Steve Hotelling worked on multi-touch, being unveiled here by Steve Jobs in 2007
If Hotelling had worked on multi-touch and nothing else, he could have left Apple knowing that he helped create an important technology used on all smartphones today. But he also helped create Touch ID which was the first dependable fingerprint scanner on a phone. Motorola's Atrix 4G was the first smartphone in the touchscreen era to include a fingerprint scanner; the phone was released in 2011 and it set back smartphone-based fingerprint scanners by two years.

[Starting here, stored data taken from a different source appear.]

Simulation summary

1. Hg₂CdTe₃ in No. 44, temperature: 300: r2SCAN+rVV10 four-phonon contribution to the total scattering rate of heat-carrying phonons at 300 K (BTE, r2SCAN) 42.8 %, phonon mean-free-path at a normalised accumulated thermal conductivity of 0.5 at 300 K (Peierls–Boltzmann equation, r²SCAN) 20.3 nm, increase in lattice thermal conductivity on isotopic purification at 300 K (dispersion-corrected r2SCAN) 0.15 %
2. Li₄Ca₃Si₂N₆ in No. 12, temperature: 300: Boltzmann equation in PET-MAD, on a structure that the potential relaxed and DFT didn't mean phonon thermal conductivity κph at 300 K from the Peierls-Boltzmann equation with a learned interatomic potential 4.01 W m-1 K-1, BTE-calculated κ_latt in the direction of easiest heat flow at 300 K (ML interatomic potential) 4.54 W m-1 K-1, smallest eigenvalue of κ_lat (ML potential, phonon BTE, T = 300 K) 3.48 W m-1 K-1, lattice thermal conductivity anisotropy ratio κ_max/κ_min at 300 K (BTE, machine-learned potential) 1.30, average lattice thermal conductivity without isotope scattering at 300 K from the Boltzmann transport equation with a machine-learned interatomic potential 4.07 W m-1 K-1, avg. phonon linewidth/frequency (300 K, BTE, ML potential) 2.30 %
3. Nd₂NiO₄ in No. 138: r2SCAN formation energy per atom -2.9 eV per atom
4. rutile (TiO₂), wavelength: 589: HSE06 with independent particles linear absorption coefficient at a wavelength of 589 nm from HSE06 hybrid-functional bands 0 per μm, ε∞ (HSE06-IPA) 5.47, Abbe value based on the HSE06 electronic structure 17.8 [observed: electronic permittivity = 7.37 (rutile, weighted mean over directions)]
5. CaAl2Si6O16 in P1: r2SCAN static dielectric constant κ 5
6. Pd₄AuB in No. 15, (20-1) slab: r2SCAN γ_surf 1.5 J/m²
7. Rh₃Pb₂S₂ in No. 12, (001) slab: r2SCAN+rVV10 γ_surf 0.4 J/m²
8. Sr₃Mg₆In₅ in No. 71: r2SCAN mean atomic volume 27 A^3/atom
9. NiAsO3 in P1: Boltzmann equation in r2SCAN+U (remark: without scattering by spins) r2SCAN+U Boltzmann-transport phonon thermal conductivity anisotropy factor (highest/lowest direction) at T = 300 K 2.26, lowest directional κL at 300 K (r2SCAN+U, phonon BTE) 4.02 W m-1 K-1, average lattice thermal conductivity at 300 K from the Boltzmann transport equation with r2SCAN+U 6.56 W m-1 K-1
10. BaPd2Sb2 in P4/nmm, (101) surface: r2SCAN γ_surf 0.7 J/m²
11. LiMnVF6 in P321: r2SCAN+U, with HSE06's ε∞ maximum zone-center phonon frequency with LO-TO splitting 631 cm^-1
12. ZnAlSbTe in No. 160: Boltzmann equation in r2SCAN+rVV10 Wigner coherence term as a fraction of the total lattice thermal conductivity at 300 K (r2SCAN, Boltzmann transport) 0.32 %, maximum-to-minimum directional phonon thermal conductivity ratio at 300 K from vdW-corrected r²SCAN 1.11, smallest principal value of the lattice thermal conductivity tensor at 300 K from r²SCAN with van der Waals interactions 15.23 W m-1 K-1, mode-averaged phonon linewidth normalized by frequency at 300 K in r2SCAN with van der Waals corrections 0.7 %, orientation-averaged phonon thermal conductivity at 300 K from r²SCAN Boltzmann transport calculations 16.34 W m-1 K-1
13. KTlO₂ in No. 194: r2SCAN r2SCAN phonon thermal conductivity in the a direction at 300 K from Boltzmann transport theory 5.09 W m-1 K-1, BTE-calculated b-direction phonon thermal conductivity κph at 300 K in r2SCAN 5.09 W m-1 K-1, lattice contribution to the c-axis thermal conductivity at 300 K from Boltzmann transport theory at the r2SCAN level 3.00 W m-1 K-1, phonon mean-free-path at a normalised accumulated thermal conductivity of 0.5 at 300 K (Peierls–Boltzmann equation, r²SCAN) 12.5 nm, mean κ_lat at 300 K with no phonon–isotope scattering (r2SCAN phonon BTE) 4.41 W m-1 K-1, four-phonon contribution to the total scattering rate of heat-carrying phonons at 300 K (BTE, r2SCAN) 6.0 %
14. Sc₃Te₂Se in No. 12: r2SCAN total magnetic moment per atom 0.0 μ_B/atom
15. kappa-Ga₂O₃ in No. 33: MPB, on r2SCAN with the gap of HSE06 min. pitch of two adjacent waveguides operating at 450 nm 925 nm
16. Sr3CdO4 in Cmmm: r2SCAN ρ_calc 5.69 g/cm^3, formation energy with respect to competing phases 30 meV per atom, E_coh 4.75 eV per atom
17. chalcopyrite CdSiAs₂: AMSET without the carriers' screening of phonons (r2SCAN's bands fitted to HSE06's, with spin-orbit coupling) Seebeck coefficient calculated with AMSET at 900 K and an electron concentration of 10¹⁹ cm⁻³ -374 uV/K, polar optical phonon scattering rate of electrons in the pure crystal at 900 K 53.9 per ps, POP share of the total electron scattering rate at 900 K (pure crystal) 86 %, electron conductivity σn at 900 K (10¹⁹ electrons/cm³, AMSET) 108 S/cm
18. BaHo2O4 in Pnma: r2SCAN mean atomic volume 15 A^3/atom
19. Bi₄O₇ in No. 2: r2SCAN bulk elastic modulus 80 GPa [observed: bulk modulus = 101 GPa (synchrotron powder XRD in a diamond anvil cell)]
20. Ba₂Sr₂CaTi₅O₁₅ in No. 6: Boltzmann equation in r2SCAN r2SCAN Boltzmann-transport lattice thermal conductivity anisotropy (highest/lowest direction) at 300 K 2.20, minimum over directions of the lattice thermal conductivity κl at 300 K from r2SCAN Boltzmann transport 1.82 W m-1 K-1, r2SCAN BTE mode-averaged phonon linewidth normalized by frequency at 300 K 5.68 %, average lattice thermal conductivity at 300 K (r2SCAN) 3.03 W m-1 K-1
21. Y2HgO4 in Fd-3m, (311) surface: r2SCAN γ_surf 1.1 J/m²
22. Hg2CdS3 in Cc: strained cells' levels (r2SCAN, without spin-orbit coupling) deformation potential constant E1 for electrons 4.4 eV
23. SrNi5As3 in Cmcm, (131) surface, no spin: r2SCAN γ_surf 1.2 J/m²
24. AgZn2GaS4 in I-42m: HSEsol, of the electrons alone, at long wavelengths optical birefringence 0.020, index of refraction 2.362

In 2012, Apple purchased biometric security firm AuthenTec for $356 million and Touch ID debuted the next year on the iPhone 5s. Hotelling also worked on secure 3D facial recognition system Face ID which debuted on the iPhone X in 2017. He also had a hand in the 120Hz ProMotion display, and was in charge of the camera engineering team which worked to develop custom image sensors. He also had a role to play in the development of Apple's Vision Pro spatial computer which will be released early next year.A longtime colleague told Bloomberg that "No one was more brilliant than Steve." He worked his way up to vice president at Apple where he reported to Johny Srouji, the company's senior vice president of hardware technologies, and he leaves Apple as the executive responsible for touchscreen technologies, health sensors, and Face ID. Several veteran Apple executives on Srouji's team will take up where Hotelling left off.